Dear Farzana,
Thanks. Must complement
you for a very thoughtful approach to this
exchange. What a relief! I was beginning to
be utterly dismayed by the emotive and
totally non-substance related comments from
Torontonian acquaintances, especially as
I have decided to make Toronto my home,
giving up (only partially though!), the city
of Love, Paris.
First a response to
your question. If I substitute "empirically
tetable implications of religious beliefs"
for your shorthand "religious beliefs" then
the answer your question is absolutely yes.

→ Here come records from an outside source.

{"compound": "BeHgS2", "space_group": "P-4m2, No. 115", "method": "TASK", "theoretical bandgap [eV]": 2.2}
{"compound": "ordered BaIn0.5Al1.5", "space_group": "Cm, No. 8", "method": "HSE06", "ΔEf [eV atom⁻¹]": -0.4}
{"compound": "AgBGeO4", "space_group": "I-4, No. 82", "method": "MACE-MPA-0 (machine-learned potential)", "lowest q = 0 optical phonon frequency ν_opt (minus sign if imaginary) [1/cm]": 76.38}
{"compound": "AlIn3N2PAs", "space_group": "P1, No. 1", "system": "-1% uniaxial strain along [001]", "method": "HSE06", "length of lattice vector a [Å]": 5.343, "unit-cell edge length b [Å]": 5.455, "unit-cell edge length c [Å]": 6.302, "mass per unit volume [g/cm^3]": 5.584, "average nearest-neighbor distance [Å]": 2.139, "d_min(In–first shell) [Å]": 2.194}
{"compound": "La6As2SbBi3", "space_group": "C2/m, No. 12", "system": "at 1.5 GPa", "method": "HSE06", "density of states within about 0.4 eV of the Fermi energy [states/eV per atom]": 0.112}
{"compound": "Mg2RhAl3", "space_group": "R-3m, No. 166", "method": "PET-MAD-S 1.6 (machine-learned potential)", "bulk modulus K [GPa]": 87}
{"compound": "SnZn4Se5", "space_group": "I-4m2, No. 119", "method": "HSE06", "cell volume per atom [Å³ per atom]": 26}
{"compound": "hexagonal Pd2Ge", "space_group": "P-62m", "system": "-3% biaxial strain in the (0001) plane, other dimensions held", "method": "rev-vdW-DF2", "density of states within about 0.2 eV of the Fermi energy [states/eV per atom]": 0.207, "ΔE vs. the undeformed cell [meV atom⁻¹]": 34.55, "mean biaxial stress (tension positive) [GPa]": -13.16}
{"compound": "PtCuAg2", "space_group": "P4mm, No. 99", "method": "r²SCAN", "product of resistivity and electron mean free path in the ab plane [10⁻¹⁶ Ω m²]": 8.832, "(ρλ)_c [10⁻¹⁶ Ω m²]": 12.53}
{"compound": "ScTiW4", "space_group": "F-43m, No. 216", "system": "on the lattice of ScTiFe4", "method": "r²SCAN", "theoretical bandgap [eV]": 0.0}
{"compound": "Pb6ZnSTe6", "space_group": "R3m", "method": "r²SCAN", "hole effective mass (harmonic mean over directions) [mₑ]": 0.930}
{"compound": "Ca3AsBr3", "space_group": "Pm-3m, No. 221", "method": "PBEsol", "remark": "without LO-TO splitting", "highest-frequency Γ mode without LO–TO splitting [1/cm]": 198}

That is the whole point: I was struggling to
get a handle on applying
acceptance/rejection criteria and was having
trouble with judging principles that in
priciple are "un-judgeable". Hence, my
methodological solution to divide the
problem in two parts: do not judge by the
label or the cover, as most people do, but
grant the "un-judgeable" first principle on
blind faith. But, if these principles are of
any consequence, they must have implications
for human behaviour in society. Many of
these implications must be testable on the
grounds of criteria -- rational criteria --
developed on the basis of accumulated and
growing human knowledge. And the full weight
of human rationality should be brought to
bear in judging these, in accepting and
rejecting. on the bais of their usefulness
for individuals and societies.
One might say: much ado
about nothing?
Well, I think
not. Observing ordinary behaviour, in media
and on individual level -- I might add ,
throughout history -- judgments on religions
and ISMS have typically been of the
knee-jerk emotive type of arguments, based
largely on perceptions of the nature of God,
its absence, or on the basis of God in my
sense of implied first principles. This is
very damaging and counter-productive. I
think a rational approach, applied to the
implications -- but not to the first
principles -- gets away from
this unproductive approach.
Now, in regard to your
other points. No, I wasn't interpreting
first principles as referring to emotive
elements. I am talking about the first
principles taken on faith, emotive or coldly
calculated, underlying any ISM. To
illustrate it with an example: if
rationalism is my bag, its first principle
may read something like this: "I know
rationality is imperfect , and its coverage
not comprehensive in addressing all my
questions; nonethless, it is the only tool
at my disposal, therefore, I
accept rationalism blindly as a faith
for underpinning my worldview. Rationality
is my God, I worship it and follow all its
dictates."
My contention is -- and
this is presented as a hypothesis that could
be proven wrong -- that all ISMS, with
any worldview to speak of, have, at their
base, principles that are taken on faith. I
have just given you an example of
the rational approach. Perhaps you can cite
some ISM that does not rely on "faith" as an
underlying principle. I would be open to
correction: can you suggest an example?